Jun 6, 2008

A New Supply Chain Perspective

Last month I had the pleasure of speaking a couple of times to executives and managers from Latin American companies gathered at the annual VISUM conference in Mexico City (http://www.sintec.org/contenido.asp?seccion=128&idmenuGN=85 ).

VISUM is all about supply chains and much of my audience was procurement folks. For them, I had a simple message. If you take the conventional procurement view of a supply chain system (see diagram at right), you believe the chain ends at your company. But that’s a limited view. The company sits in the middle of the real supply chain, which extend s all the way to the company’s end customer.

If you’re a procurement person, why should this distinction matter to you? Because you can’t do your job properly if you don’t take a total system view, you won’t do your job properly. Worse, a limited perspective, which tends to focus on procuring parts and materials for the lowest cost, may compromise the company’s larger vision of delivering an optimal customer experience.
What if, for instance, in going for low cost you trade off timeliness of delivery on a key component?

If the whole assembly of what you make has to wait for this component to show up – late – your customer’s entire order could be delayed. If your customer is a business, its projects could get backed up. Bad customer experience. Your customer’s customers could become unhappy. Bad end customer experience. They could fire your business’s customer.
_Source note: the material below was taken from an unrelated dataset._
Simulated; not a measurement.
{"property": "energy of slip along a plane", "host": "IrSi", "host_structure": "MnP-type", "slip": "slip by [0 1 0] on (0 0 1)", "series": ["The slip by [0 1 0] on (0 0 1) in MnP-type crystals", "Slip in MnP-type IrSi"], "definition": "It's the generalised stacking-fault energy: the excess over the perfect crystal, for each unit of area, as the crystal above a plane slips on that below. Its highest value is the unstable fault energy, and isn't a dislocation's Peierls barrier. On the straight path the atoms and the cell relax only along the normal. Its second half mirrors its first. On the free path they also relax sideways, at right angles to the vector. No atom relaxes along the vector, and the plane keeps its smallest cell, so a lower route may exist. This slip was chosen for its wide gap and short vector, and needn't be one that the crystal uses. Where the plane has unlike gaps between its layers of atoms, the curve is for one of them, which the structure shows.", "method": "r²SCAN, with plane waves and PAW, in a leaning periodic cell of 32 atoms with no vacuum, and one slip plane in its 25 Å. The learned potential PET-MAD mapped 121 shifts, up to 1.1 Å to either side of the straight path, in each of 3 gaps between atomic planes, and chose the gap. Its lowest route gave the free path's starts. The plane waves faded out smoothly about a cutoff of 570 eV, with Gaussian smearing of 0.2 eV, and energies are taken to zero width. It was relaxed on 10×6×1 k-points, and its energy is on 17×10×2 (generalised). The DFT code's search for lower electronic states ran on each final structure, on the coarser mesh, and included magnetic ones. PBEsol, RPBE and LDA repeated the highest points as single points on r²SCAN's structures, at 330, 330 and 330 eV. The structures were scaled by 0.998 for PBEsol, 1.010 for RPBE and 0.992 for LDA, which brings the pure host to that functional's own volume. There is no spin–orbit coupling, and no vibration or temperature. Neighbours are listed out to 2.93 Å, or to 1.22 times the nearest one's distance if that is more.", "known_errors": "The energy of slip hasn't been checked against measurements. Cells half as long again moved six curves' tops by 0.3% on average. A search on a wider grid, with about four times the points, found no lower unbroken path for any of 20 curves drawn at random. A stable fault at a curve's end is good to about 5 mJ/m² or 3%. A metal's expansion can be 0.05 Å off, as it's relaxed on the coarser mesh.", "geometry_r2SCAN": {"vector_in_the_printed_cells_ang": [-3.259, 0.0, 0.0], "its_length_ang": 3.259, "gap_between_the_atomic_planes_ang": 0.795}, "straight_path": {"highest_energy_mJ_per_m2": {"r2SCAN": 2899, "PBEsol": 2724, "RPBE": 2514, "LDA": 2773}, "agreement": "The methods agree on the sign. They span 385, or 14% of their mean size.", "its_share_of_the_vector": 0.5, "steepest_slope_r2SCAN_GPa": 30.45, "curve_r2SCAN": {"share_of_the_vector": [0.083, 0.167, 0.25, 0.333, 0.417, 0.5], "energy_mJ_per_m2": [169, 662, 1404, 2207, 2749, 2899], "restoring_stress_GPa": [12.35, 23.46, 30.01, 27.07, 12.01, 0.0], "expansion_along_the_normal_ang": [0.0, 0.02, 0.04, 0.12, 0.28, 0.36], "shortest_distance_across_the_plane_ang": ["Ir–Si 2.46", "Si–Si 2.42", "Si–Si 2.33", "Si–Si 2.30", "Si–Si 2.37", "Si–Si 2.40"]}, "at_the_highest_point_r2SCAN": {"on_the_coarser_mesh_mJ_per_m2": 2938, "nearest_inequivalent_atoms": [{"element": "Ir", "height_ang": -4.63, "neighbours_ang": "2 Si at 2.390, 1 Si at 2.437, 1 Si at 2.471, 2 Si at 2.568, 2 Ir at 2.815", "bader_charge_e": -1.33}, {"element": "Si", "height_ang": -3.71, "neighbours_ang": "1 Ir at 2.369, 2 Ir at 2.389, 1 Ir at 2.488, 2 Ir at 2.568, 2 Si at 2.709", "bader_charge_e": 1.48}, {"element": "Si", "height_ang": -2.91, "neighbours_ang": "2 Ir at 2.421, 1 Ir at 2.439, 1 Ir at 2.471, 2 Ir at 2.518, 2 Si at 2.709", "bader_charge_e": 1.3}, {"element": "Ir", "height_ang": -2.14, "neighbours_ang": "1 Si at 2.369, 2 Si at 2.420, 2 Si at 2.518, 2 Ir at 2.859", "bader_charge_e": -1.11}, {"element": "Ir", "height_ang": -1.43, "neighbours_ang": "2 Si at 2.421, 1 Si at 2.488, 2 Si at 2.517, 3 Ir at 2.858", "bader_charge_e": -1.21}, {"element": "Si", "height_ang": -0.66, "neighbours_ang": "1 Si at 2.404, 2 Ir at 2.420, 2 Ir at 2.517", "bader_charge_e": 0.85}], "cell_ang": [[3.259, 0.0, 0.0], [0.0, 5.54, 0.0], [-1.629, 0.0, 25.417]], "atoms_ang": ["Si 2.444 1.005 0.219", "Ir 0.815 2.763 1.107", "Ir 0.815 5.533 1.666", "Si 2.444 3.775 2.553", "Si 0.815 1.765 3.352", "Ir 2.444 0.007 4.232", "Ir 2.444 2.777 4.807", "Si 0.815 4.535 5.678", "Si 2.444 1.005 6.476", "Ir 0.815 2.763 7.398", "Ir 0.815 5.533 7.902", "Si 2.444 3.775 8.822", "Si 0.815 1.765 9.624", "Ir 2.444 0.007 10.393", "Ir 2.444 2.777 11.101", "Si 0.815 4.535 11.870", "Si 0.815 1.005 13.189", "Ir -0.815 2.763 13.958", "Ir -0.815 5.533 14.666", "Si 0.815 3.775 15.435", "Si -0.815 1.765 16.237", "Ir 0.815 0.007 17.157", "Ir 0.815 2.777 17.661", "Si -0.815 4.535 18.583", "Si 0.815 1.005 19.381", "Ir -0.815 2.763 20.252", "Ir -0.815 5.533 20.827", "Si 0.815 3.775 21.707", "Si -0.815 1.765 22.506", "Ir 0.815 0.007 23.393", "Ir 0.815 2.777 23.952", "Si -0.815 4.535 24.840"]}}, "free_path": "It leapt 1.0 Å sideways between two points, past a ridge that wasn't calculated, so it gives no barrier.", "perfect_crystal_r2SCAN": {"space_group": "Pnma (62)", "unstrained_cell_to_which_the_indices_refer": {"a_ang": 5.54, "b_ang": 3.259, "c_ang": 6.265, "alpha": 90.0, "beta": 90.0, "gamma": 90.0}, "bulk_modulus_at_fixed_shape_and_sites_GPa": 261, "atoms": [{"element": "Si", "neighbours_ang": "2 Ir at 2.404, 1 Ir at 2.444, 1 Ir at 2.456, 2 Ir at 2.556, 2 Si at 2.707", "bader_charge_e": 1.32}, {"element": "Ir", "neighbours_ang": "2 Si at 2.404, 1 Si at 2.444, 1 Si at 2.456, 2 Si at 2.556, 2 Ir at 2.826", "bader_charge_e": -1.32}]}, "run_times": ["r²SCAN relaxation of the perfect crystal, in the DFT code (8 atoms): 348 s on 8 vCPUs (AMD EPYC).", "a search of paths of slip on the learned potential PET-MAD (16 atoms): 63 s on 16 vCPUs (Intel Xeon).", "r²SCAN single points of the perfect crystal, in the DFT code (32 atoms): 535 s on 8 vCPUs (AMD EPYC).", "r²SCAN relaxations and single points along a slip, in the DFT code, 19 runs (32 atoms): 301 to 702 s each on 16 vCPUs (AMD EPYC).", "PBEsol search for the perfect crystal's volume, in the DFT code (8 atoms): 22 s on 8 vCPUs (AMD EPYC).", "PBEsol single points on r²SCAN's structures, in the DFT code (32 atoms): 149 s on 16 vCPUs (AMD EPYC).", "RPBE search for the perfect crystal's volume, in the DFT code (8 atoms): 28 s on 8 vCPUs (AMD EPYC).", "RPBE single points on r²SCAN's structures, in the DFT code (32 atoms): 190 s on 16 vCPUs (AMD EPYC).", "LDA search for the perfect crystal's volume, in the DFT code (8 atoms): 22 s on 8 vCPUs (AMD EPYC).", "LDA single points on r²SCAN's structures, in the DFT code (32 atoms): 116 s on 16 vCPUs (AMD EPYC)."]}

That customer could pull its business from your company.

In other words, saving a little on the component just isn’t worth it.

I concluded by saying, If I manage to convince you of three things today, I’d like them to be:


  1. Customer experiences are important. They are becoming the critical factor in whether or not your company’s products sell or don’t sell.

  2. You in the supply chain help create them. Your work effects not just the price and quality of products. It effects whether a customer has a good or bad experience buying and owning your company’s product.

  3. Creating them is exciting. You should be looking for opportunities to get involved. It will make your work more interesting. It will give you a bigger role in your company.
    Those suggestions go not only for Latin America but all of the Americas, and anywhere in the world.